I'm struggling a bit how I can generalize the [index1][index2][0]
to accept an arbitary number of indices
, the best I could come up with was functools.reduce
:
from functools import reduce
for indices in product(range(3), range(2)):
print(reduce(list.__getitem__, indices, lst)[0])
That seems awfully complicated (and is significantly slower than the manual indexing), so I was wondering if there was a better and faster way to do that. I'm using both python 2.x and 3.x and external libraries are definetly okay (however it shouldn't require NumPy
or packages based on NumPy
).
Upvotes: 4
Views: 683
Reputation: 18628
I propose a recursive way.
def theshape(lst):
l=lst
shape=[]
while isinstance(l,list):
shape.append(len(l))
l=l[0]
return shape
This function is intended to find the shape of your structure, which is supposed regular until last dimension.
def browse(lst):
shape=theshape(lst)
ndim=len(shape)
def level(l,k):
if k==ndim:
print(l)
else:
for i in range(shape[k]):
level(l[i],k+1)
level(lst,0)
This one browse recursively all the levels. it minimize pointer changes.
A simple example :
u=arange(2**6).reshape(4,2,1,2,2,1,1,2).tolist()
browse(u)
0
2
.
.
.
62
Some tests on big structures (with print discarded by print = lambda _ : None
) :
def go(lst):
for x in product(*[range(k) for k in theshape(lst)]):
print(reduce(lambda result, index: result[index], x, lst))

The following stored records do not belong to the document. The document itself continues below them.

Approximate values from a learned model for possibly hypothetical materials (not calculations).

Calculations on interstitial B in BiSb3Te6 (space group R-3m) with an ML model of the study of a defect (r²SCAN+rVV10, against HSE06's band edges) (remark: further charges may be stable) yield a defect's formation energy in mid-gap, under the growth that favours it of 2.60 eV. With ML-r²SCAN+rVV10 with HSE06 band edges, we obtain for a substitutional selenium impurity at the tellurium site (Se_{Te}) in monoclinic As2Te3 (space group C2/m) (defect formation energy minimized over growth conditions) (remark: further charges may be stable) a formation energy with Fermi level in mid gap of 0.11 eV. Calculations on a substitutional barium impurity at the rubidium site (Ba_{Rb}) in triclinic Rb3Cu3P2S8 (space group P1) with an ML model of the study of a defect (r²SCAN, against HSE06's band edges) (remark: further charges may be stable) yield a defect's formation energy in mid-gap, under the growth that favours it of 1.08 eV. Calculations on N on La's site in La12OCl34 (space group P-1) with an ML model of the study of a defect (r²SCAN, against HSE06's band edges) (remark: further charges may be stable) yield a defect's formation energy in mid-gap, under the growth that favours it of 4.21 eV. With ML-r²SCAN+rVV10 with HSE06 band edges, we obtain for a substitutional carbon impurity at the sulfur site (C_{S}) in monoclinic Sb2AsS2 (space group C2/m) (defect formation energy minimized over growth conditions) (remark: further charges may be stable) a formation energy with Fermi level in mid gap of 2.87 eV. Calculations on a substitutional aluminum impurity at the beryllium site (Al_{Be}) in antifluorite Be2C (defect formation energy minimized over growth conditions) with ML-r²SCAN with HSE06 band edges (remark: further charges may be stable) yield a formation energy with Fermi level in mid gap of 1.73 eV. With an ML model of the study of a defect (r²SCAN, against HSE06's band edges, with one trapped carrier's self-interaction removed), we obtain for a substitutional titanium impurity at the tantalum site (Ti_{Ta}) in monoclinic CsSc3Ta2W2O16 (space group P2/c) (remark: further charges may be stable) a defect's formation energy in mid-gap, under the growth that favours it of 0.37 eV. With ML-r²SCAN+rVV10 with HSE06 band edges, we obtain for a sulfur-site vacancy (V_{S}) in rhombohedral Zn3In2S6 (space group R3) (defect formation energy minimized over growth conditions) (remark: further charges may be stable) a formation energy with Fermi level in mid gap of 1.31 eV. With ML-r²SCAN with HSE06 band edges, we obtain for a substitutional nickel impurity at the lithium site (Ni_{Li}) in rhombohedral ordered LiTa0.25Nb0.75O3 (space group R3) (defect formation energy minimized over growth conditions) (remark: further charges may be stable) a formation energy with Fermi level in mid gap of -0.78 eV. With ML-r²SCAN with HSE06 band edges, we obtain for interstitial oxygen (O_{i}) in orthorhombic SrO2 (space group Pnma) (defect formation energy minimized over growth conditions) (remark: further charges may be stable) a formation energy with Fermi level in mid gap of 1.60 eV. Calculations on the fluorine interstitial (F_{i}) in orthorhombic Al2SiO5 (space group Pnnm) with an ML model of the study of a defect (r²SCAN, against HSE06's band edges, with one trapped carrier's self-interaction removed) (remark: further charges may be stable) yield a defect's formation energy in mid-gap, under the growth that favours it of 0.88 eV. Calculations on a mercury-site vacancy (V_{Hg}) in cubic ordered Mg0.25Hg0.75Te (space group P-43m) (defect formation energy minimized over growth conditions) with ML-r²SCAN+rVV10 with HSE06 band edges (remark: further charges may be stable) yield a formation energy with Fermi level in mid gap of 1.25 eV.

Crystal; Theory; Interface dipole [eV]
C2/m AlWO4(20-1)/R3m InGaZnO4(11-20); ML-r2SCAN+rVV10; 0.62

Pr2MgCd12Si2Ge6 / ML-estimated Young's modulus E / 97 GPa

Estimates, from a fitted model

For each compound: ML-estimated lattice constant c [Angstrom]; ML-estimated highest phonon frequency [meV]; ML-estimated Knoop hardness [GPa]; ML-estimated shear modulus G [gigapascals]; ML-estimated enthalpy of formation [eV per atom]
P4/ncc SrInMn4O10 11.87 88.7 9.5 55 -2.14
P4/mmm Sr0.2Zn0.8FeS2 8.69 47.4 2.77 28 -0.89
P-62c NaAg5S3 6.55 37.1 0.58 14 -0.32
I41/a ZnW0.9Mo0.1O4 9.11 113 6.1 47 -2.08
P4/nmm BaMgPCl 12.66 40.1 2.96 26 -1.74
P63/mmc Mo0.2W1.8C 7.14 89.3 16.4 170 -0.06
I41/a RbCs3SnO4 9.62 74.7 1.80 11 -1.75
R-3 Sr3CdAl3O9 14.38 106 7.3 47 -3.11
R-3 KH6P 9.82 262 1.17 7.1 -0.08
P4/nmm Ba2NiCuGe2 10.80 29.9 3.33 22 -0.50
P-421m Sr2BeSi2O7 5.11 133 7.6 57 -3.35
I4/m Sr2CuTe0.46W0.54O6 8.72 102 7.4 57 -2.35
P-3m1 CaMg2P2 6.70 39.9 4.79 43 -1.12
I4/mmm Si2Ir 6.92 44.4 10.3 49 -0.48
P4/mmm KZn4As3 10.80 28.2 2.58 19 -0.37
R-3m Co1.75Ni1.25Sn2S2 13.55 46.0 4.55 51 -0.41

In [1]: u=arange(2**21).reshape([2]*21).tolist()
In [2]: %time go(u)
Wall time: 14.8 s
In [3]: %time browse(u)
Wall time: 3.5 s
In [5]: u=arange(2**21).reshape([1]*30+[2**21]+[1]).tolist()
In [6]: %time go(u)
Wall time: 18 s
In [7]: %time browse(u)
Wall time: 3.48 s
In [8]: u=arange(2**21).reshape([1]+[2**21]+[1]*30).tolist()
In [9]: %time go(u)
Wall time: 14 s
In [10]: %time browse(u)
Wall time: 58.1 s
This shows that performance is very data-structure dependent.
EDIT:
Finally, simplest is fastest. theshape
is not necessary.
def browse2(lst):
if isinstance(lst,list):
for l in lst:
browse2(l)
else: print(lst)
it is often 30% faster than browse. And it works whatever the structure of the list.
Upvotes: 2
Reputation: 15926
I would just use the python-builtin reduce
for this, and it doesn’t seem that complex and it wasn’t that much slower in my testing:
from itertools import product
for x in product(range(3), range(2)):
rg = reduce(lambda result, index: result[index], x, lst)
value = rg[0]
If you're worried about the timing penalty from reduce
, you can just use a for
loop instead:
for x in product(range(3), range(2)):
value = lst
for index in x:
value = value[index]
value = value[0]
This will, in all cases, be slower than manual indexing because a for
loop will require extra operations for figuring out the stop condition. The question, as always, is whether the speed optimization is worth it to you for the flexibility of arbitrary depth specification.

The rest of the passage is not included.